A standard code like this fails:
import java.net.*;
import java.io.*;
public class URLReader {
public static void main(String[] args) throws Exception {
URL link = new URL("http://www.anidb.net/");
BufferedReader in = new BufferedReader(
new InputStreamReader(link.openStream()));
String inputLine;
while ((inputLine = in.readLine()) != null)
System.out.println(inputLine);
in.close();
}
}
Here is the result I got:
Šwq>²"¦§5´_ï__ÇUº=ôÙö?kŠ}~“bd`?l“Ïçz¢Çêõ>_"?j׉R“y}K¸\Ìc_DLÙªÏ_
–óMm_¼_0”•ö°ËC_aí½sî¤ìÁS ‚>dC0ìs_–y¹ñ±ÏÝÜAø%È_äÖá__æ©A@,4x„ж_ëɃ?
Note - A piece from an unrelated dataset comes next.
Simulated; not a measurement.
{"formula": "Ca3PdGa3Sn2", "space_group": "P-62m", "property": "relaxed structure and formation energy", "method": {"name": "r²SCAN", "program": "dft", "known_error": "On alloys and other crystals with few anions or none in our tests, it missed measured formation enthalpies by 0.05 eV per atom and volumes by 1.5% on average. Its competing phases and elements may have used any of our builds. Put on one zero, their energies agreed within 0.13 meV per atom in nine of ten, but about one magnetic run in fifty ended in another state."}, "notes": ["A learned potential took the relaxation's first steps, and DFT finished it. No distortion of lower symmetry was looked for, except any that an order of spins or orbitals brings, so the crystal may be unstable against one.", "The values with spin–orbit coupling rest on a further run, with no atom moved. All the others leave it out.", "The hull is built from a list of measured and predicted phases of these elements, in the same method. Most of those were relaxed by a learned potential and then loosely by DFT, which in a few left the potential's cell as it was.", "In our tests the cohesive energies of 22 transition metals missed by 0.4 eV per atom on average, and a compound carries its elements' errors in proportion.", "The states at the Fermi level are averaged over about 0.1 eV.", "Our list of phases has no other structure of this formula, so none was compared.", "r²SCAN puts grey tin, the reference for Sn, about 0.1 eV per atom too far below white tin, the metal (against the real difference in Mehl et al., arXiv:2010.07168). So a metal's formation energy can be about 0.1 eV too high for each Sn atom, as our fit to measured intermetallics also finds, with a wide scatter. That changes its energy above the hull only where elemental Sn is a competing phase."], "values": {"formation_energy_eV_per_atom": -0.626, "energy_above_hull_meV_per_atom": 70, "cohesive_energy_eV_per_atom": 3.45, "band_gap_eV": 0.0, "states_at_fermi_level_per_eV_per_atom": 0.3, "unenhanced_sommerfeld_coefficient_mJ_per_K2_per_mol_of_atoms": 0.71, "density_g_per_cm3": 5.48, "volume_Å3_per_atom": 22.67, "magnetic_order": "none", "formation_energy_with_spin_orbit_eV_per_atom": -0.627, "band_gap_with_spin_orbit_eV": 0.0, "states_at_fermi_level_with_spin_orbit_per_eV_per_atom": 0.3, "dimensions_of_bonding": 3, "is_polar": false, "nearest_neighbours_Å": {"Ga–Ga": 2.77, "Pd–Ga": 2.77, "Ga–Sn": 2.89, "Ca–Pd": 2.92}, "neighbours": {"Ca": "1 Pd at 2.92 Å, 4 Sn at 3.15 Å, 6 Ga (4 at 3.40 and 2 at 3.51 Å) and 4 Ca at 3.80 Å", "Pd": "6 Ga at 2.77 Å and 3 Ca at 2.92 Å", "Ga": "2 Ga at 2.77 Å, 2 Pd at 2.77 Å, 2 Sn at 2.89 Å and 6 Ca (4 at 3.40 and 2 at 3.51 Å)", "Sn": "3 Ga at 2.89 Å and 6 Ca at 3.15 Å"}, "lowest_mixture_of_other_formulas": [{"formula": "CaPdGa3", "space_group": "Cmcm", "share_of_atoms": 0.556, "formation_energy_eV_per_atom": -0.653, "structure_is_by_analogy": true}, {"formula": "CaSn", "space_group": "Cmcm", "share_of_atoms": 0.444, "formation_energy_eV_per_atom": -0.75, "structure_is_from": "the Materials Project"}], "energy_above_that_mixture_meV_per_atom": 70}, "structure": {"cell": {"a": 7.212, "c": 4.529}, "sites": [["Ca", "3f", 0.4054, 0, 0], ["Pd", "1a", 0, 0, 0], ["Ga", "3g", 0.778, 0, 0.5], ["Sn", "2d", "1/3", "2/3", 0.5]], "relaxed_in": "r²SCAN", "before_relaxation": {"source": "a calculated one from the Alexandria database", "space_group": "P-62m", "cell": {"a": 7.268, "c": 4.57}, "sites": [["Ca", "3f", 0.4061, 0, 0], ["Pd", "1a", 0, 0, 0], ["Ga", "3g", 0.7774, 0, 0.5], ["Sn", "2d", "1/3", "2/3", 0.5]]}}, "notes_on_the_results": {"notes": ["The formation energy is relative to fcc Ca, fcc Pd (ferromagnetic in r²SCAN, unlike the real metal; the moments lower that metal by about 10 meV per Pd atom), α-Ga and grey Sn.", "No moments survive from a start with parallel spins."]}, "run_times": {"relaxation_and_ground_state": ["The learned potential PET-MAD, first guess at the structure, which DFT may not use (9 atoms): 9 s on 4 vCPUs (Intel Xeon).", "r²SCAN single point, 4 runs (9 atoms): from 10 s (200 k-points, light settings) to 25 s (539 k-points) on 4 vCPUs (AMD EPYC), summing to 68 s.", "r²SCAN relaxation (9 atoms, 225 k-points, 4 steps): 23 s on 4 vCPUs (AMD EPYC).", "r²SCAN relaxation (9 atoms, 539 k-points, 5 steps): 14 s on 16 vCPUs (AMD EPYC).", "r²SCAN single point with band energies (9 atoms, 324 k-points, bands at 116 k-points): 16 s on 16 vCPUs (AMD EPYC).", "r²SCAN single point with density of states (9 atoms, 112 k-points, 896-point k-mesh for the density of states): 19 s on 4 vCPUs (AMD EPYC).", "r²SCAN+SOC single point with density of states (9 atoms, 112 k-points, 896-point k-mesh for the density of states): 25 s on 16 vCPUs (AMD EPYC).", "Together these used 23 vCPU-minutes."]}}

I have tried everything: cookies, header files but nothing seems to work. If you have some hint for me, I will appreciate it.
Writing a http client, you have to take gzip encoding into account as well as chunked transfer. Its better to use a library to download a webpage.
Try something like this:
http://code.google.com/p/google-http-java-client/